Photochemistry of adsorbed molecules. IV. Photodissociation, photoreaction, photoejection, and photodesorption of H2S on LiF(001)

Abstract

The UV surface‐aligned photochemistry (SAP) of submonolayers of H₂S physisorbed on LiF(001) has been examined. Translational energy and angular distributions for photodissociation products and for H₂S molecules leaving the surface after pulsed laser irradiation at 193 and 222 nm were measured by angularly resolved TOF to a quadrupole mass spectrometer.
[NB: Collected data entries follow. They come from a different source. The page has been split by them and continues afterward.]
compound; symmetry; system; method; remark; result
LiZn₁₀Cu₃SiRh; I4₁/a; -; ML-DFT-r2SCAN; -; shear modulus 46.2 GPa
amorphous Al27Sn46Ba27; -; -; ML-r²SCAN+rVV10; a learned potential made the glass; Young's modulus 41.1 GPa
a-Al₂Mg₂O₅/AlGaAs₂ insulator-semiconductor interface; -; -; ML-r²SCAN with hybrid band edges; "a learned potential made the glass; this method failed a lab check"; CBO (Al₂Mg₂O₅ relative to AlGaAs₂) 1.16 eV
Cs2Na2GeO4; P-1; -; ML-DFT-r2SCAN; -; bulk elastic modulus 39.6 GPa
Al₃Sn₃Ti₂; I4/m; -; ML-DFT-r2SCAN; -; heat of formation -0.17 eV/atom
monoclinic lithium boron nitride; -; substitutional C on the N site (CN); ML-DFT-HSE06; further charges may be stable; charge-state transition level (0/-) referenced to the VBM 1.71 eV
Ga3Al on amorphous SiO2; -; -; ML-DFT-r2SCAN; a learned potential made the glass; unrelaxed work of separation 0.35 J/m²
melt-quenched amorphous Si₀.₆₂Al₀.₃Sc₀.₀₈OxNy (N/(N+O) = 0.18); -; -; ML-DFT-r2SCAN; a learned potential made the glass; predicted gap with tail states 3.45 eV
rhombohedral RbLuO₂(10-11)/HfO₂(001) [Pbca] heterojunction; -; -; ML-r²SCAN+rVV10 with HSE06 band edges; -; hole barrier from RbLuO₂ into HfO₂ 1.41 eV
Cu₃Pt₄Co; P4/mmm; -; ML-DFT-r2SCAN; -; bulk elastic modulus 219 GPa
melt-quenched amorphous Hf₀.₅₈Nb₀.₃₃Ge₀.₀₉O₂.₁₆₅; -; -; ML-DFT-r2SCAN; a learned potential made the glass; ε(0) 18.6
PtAl₂S₄; Fd-3m; Pt and Al on each other's sites, charge: 0; ML-DFT-r2SCAN; -; antisite pair formation energy (nearby sites) 1.28 eV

Single photon surface‐aligned photodissociation (PDIS) of adsorbed H₂S produced H with structured translational energy distributions P(E_T) indicative of vibrational excitation within the complementary SH fragments. The SH vibrational distribution was bimodal and varied markedly with H₂S coverage. Photoreaction (PRXN) within the adsorbate layer occurred as the H₂S coverage increased beyond ∼0.1 monolayer. Molecular hydrogen was produced by PRXN of H with adjacent H₂S(ad) molecules. The product H₂ translational energy distribution showed evidence of both direct and indirect PRXN dynamics. At coverages greater than one monolayer, photoejection (PEJ) of H₂S molecules with translational energies up to several eV was observed; PEJ was thought to be due to interadsorbate quenching of electronically excited H₂S. At all the coverages examined, absorption of UV by the LiF substrate was found to photodesorb (PDES) H₂S molecules with low translational energies (0–0.5 eV). The PDES was ascribed to an acoustic wave produced by laser excitation of color centers in the LiF, which were seen to fluoresce.